_Exercise description_.
The records below are to be transcribed word for word.

┌─ Input

DFT results

Heusler NbNi₂Al was studied in PET-OMat-S (machine-learned potential), where its cell volume per atom equals 13 Å3/atom.
YHO₂ in Pmn2₁, orthorhombic was studied in GGA-PBE, where its cell volume per atom equals 12 Å3/atom.
As measured, Li5AlO4 (Pmmn) has a volume of 9.36 Å³/atom (diffraction). β-Li₅AlO₄ was studied in rigid-ion Morse (force field), where its cell volume per atom equals 9 Å3/atom.
Experimentally, PbO (P4/nmm) has a volume of 19.67 Å³/atom (182 K, diffraction). alpha-PbO in P4/nmm, tetragonal was studied in rev-vdW-DF2, where its cell volume per atom equals 20 Å3/atom.
the palladium platinum germanide PdPt₅Ge₃ in Amm2, orthorhombic was studied in GGA-PBEsol, where its cell volume per atom equals 15 Å3/atom.
the actinium hydride AcH₂ in Fm3̄m, cubic was studied in MACE-MPA-0 (machine-learned potential), where its cell volume per atom equals 17 Å3/atom.
In the lab, GaNbO4 (C2) shows a volume of 12.59 Å³/atom (diffraction). GaNbO4 in I-4m2 was studied in SevenNet-0 (machine-learned potential), where its cell volume per atom equals 13 Å3/atom.
Within revPBE+D3(BJ), D019 Mg₃Al is found to have a cell volume per atom of 19 Å3/atom.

└─

_Result below_.
DFT results

Heusler NbNi₂Al was studied in PET-OMat-S (machine-learned potential), where its cell volume per atom equals 13 Å3/atom.
YHO₂ in Pmn2₁, orthorhombic was studied in GGA-PBE, where its cell volume per atom equals 12 Å3/atom.
As measured, Li5AlO4 (Pmmn) has a volume of 9.36 Å³/atom (diffraction). β-Li₅AlO₄ was studied in rigid-ion Morse (force field), where its cell volume per atom equals 9 Å3/atom.
Experimentally, PbO (P4/nmm) has a volume of 19.67 Å³/atom (182 K, diffraction). alpha-PbO in P4/nmm, tetragonal was studied in rev-vdW-DF2, where its cell volume per atom equals 20 Å3/atom.
the palladium platinum germanide PdPt₅Ge₃ in Amm2, orthorhombic was studied in GGA-PBEsol, where its cell volume per atom equals 15 Å3/atom.
the actinium hydride AcH₂ in Fm3̄m, cubic was studied in MACE-MPA-0 (machine-learned potential), where its cell volume per atom equals 17 Å3/atom.
In the lab, GaNbO4 (C2) shows a volume of 12.59 Å³/atom (diffraction). GaNbO4 in I-4m2 was studied in SevenNet-0 (machine-learned potential), where its cell volume per atom equals 13 Å3/atom.
Within revPBE+D3(BJ), D019 Mg₃Al is found to have a cell volume per atom of 19 Å3/atom.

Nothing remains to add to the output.